Throughout the eighteenth century, the Mughal emperors’ authority shrank to the limits of their palace walls. Administrative documents and correspondence from this period consistently show that effective power had shifted to regional warlords, such as the nawabs of Awadh and Bengal, and to foreign trading companies who exercised de facto sovereignty over large swathes of the subcontinent. The imperial army, once the pride of South Asia, was plagued by desertion, delayed pay, and mutiny, as noted in military rosters and complaints sent to the court. Chroniclers describe a court increasingly consumed by ritual, etiquette, and costly ceremonies, even as famine and civil unrest swept through outlying provinces. Eyewitnesses reported that the grandeur of the Peacock Throne and the shimmering halls of the Diwan-i-Khas stood in stark contrast to the poverty and disorder outside the palace gates.
Family records and imperial chronicles of this era recount a grim pattern of fratricide, imprisonment, and internal exile among the royal princes. The bonds of kinship and shared purpose that had underpinned Mughal rule for generations now became sources of suspicion and violence. The loss of revenue-rich regions such as Bengal and the Deccan, documented in fiscal reports, left the imperial treasury crippled. The court’s increasing dependence on British subsidies is evident in a series of treaties and correspondences, which also reveal the growing presence and influence of British Residents at the Mughal court. The emperor, once the supreme patron of the arts and sciences in South Asia, presided over a shrinking retinue, his court life reduced to empty ritual and nostalgic displays of former grandeur.
The final act of Mughal rule unfolded with the 1857 Indian Rebellion, also known as the Sepoy Mutiny. Bahadur Shah II, the last emperor, was reluctantly declared a symbolic leader by the rebels, a role documented in proclamations and rebel correspondence. British military reports and court records describe the swift and brutal suppression of the uprising, the summary trial of Bahadur Shah, and his subsequent exile to Rangoon. The Red Fort, stripped of its treasures and ceremonial functions, was converted into a barracks for colonial troops, a stark symbol of the dynasty’s eclipse.

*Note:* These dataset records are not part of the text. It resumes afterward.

Simulation summary

compound & space group & case & method & mean atomic volume [Å^3/atom] & expt. \\
\hline
tetragonal GeSi3O8 & P-4, No. 81 & +3% uniaxial strain parallel to [100] & PET-OMAD-S (machine-learned potential) & 15.8 & - \\
orthorhombic Sn3GeO8 & Immm, No. 71 & +1.5% uniaxial strain parallel to [010] & PET-MAD-S 1.6 (machine-learned potential) & 11.5 & - \\
GdAuIn & P-62m & - & PBE & 23.8 & volume = 22.71 Å³/atom (diffraction) \\
rock-salt ZrN & Fm-3m & - & r2SCAN & 12.1 & volume = 11.99 Å³/atom (diffraction) \\
HgSiSb2 & R3m & at 4.5 GPa & LDA & 27.8 & - \\
tetragonal CaSrZr2O6 & P4/mmm, No. 123 & - & LDA & 13.6 & - \\
InAs & - & -0.75% uniaxial strain parallel to [111] & PBE & 29.7 & unstrained InAs (F-43m): volume = 27.79 Å³/atom (diffraction) \\
monoclinic TiCl4 & P2/c, No. 13 & - & MACE-MPA-0+D3(BJ) (machine-learned potential) & 26.1 & TiCl4 (P21/c): volume = 29.62 Å³/atom (150 K, diffraction) \\
Sn2GeTe3 & P-3m1 & +2% uniaxial strain along [0001] & PBE & 30.9 & - \\
orthorhombic MnFePtNi9 & Amm2, No. 38 & +1.2% (001) biaxial strain & SevenNet-0 (machine-learned potential) & 11.6 & - \\
trigonal CdZnSSe & P3m1, No. 156 & pressure: 4 GPa & Stillinger-Weber (force field) & 22.4 & - \\
orthorhombic Ba4AlSn3 & Pmm2, No. 25 & - & PBE & 39.8 & - \\
tetragonal Pb3ZrSn2O9 & P4/mmm, No. 123 & - & SevenNet-l3i5 (machine-learned potential) & 14.3 & - \\
triclinic In2GaAlP4 & P1, No. 1 & Cm-type order, 46% pairs of dissimilar atoms & GFN1-xTB (tight binding) & 23.9 & - \\
trigonal Al3P2As & P3m1, No. 156 & +1.5% uniaxial strain parallel to [0001] & MS2 & 21.5 & - \\
cubic WMoO6 & Fm-3m, No. 225 & +2% (001) biaxial strain & PBEsol+U & 14.2 & - \\
trigonal LiCrAsI & P3m1, No. 156 & - & PBEsol+U & 21.6 & - \\
Ti2VTa2C5 & R-3m & +0.75% biaxial strain in the (0001) plane & PBEsol & 10.2 & - \\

The dissolution of the Mughal dynasty was accompanied by widespread violence, dispossession, and the systematic erasure of imperial culture. Surviving family members were scattered, many living in obscurity or under constant surveillance, as recorded in British administrative files. The process of dissolution was gradual and marked by humiliation, loss, and the irrevocable transformation of South Asian society. The architectural legacy of the dynasty—its mosques, gardens, and tombs—remained as poignant reminders of a vanished world.
As the dust of rebellion settled and the British Raj was proclaimed, the Mughal dynasty passed into history. Yet, the dynasty’s legacy endured, embedded in South Asia’s architecture, language, legal traditions, and collective memory. Even in defeat, the story of the Mughals continued to shape the identity and aspirations of the subcontinent for generations to come.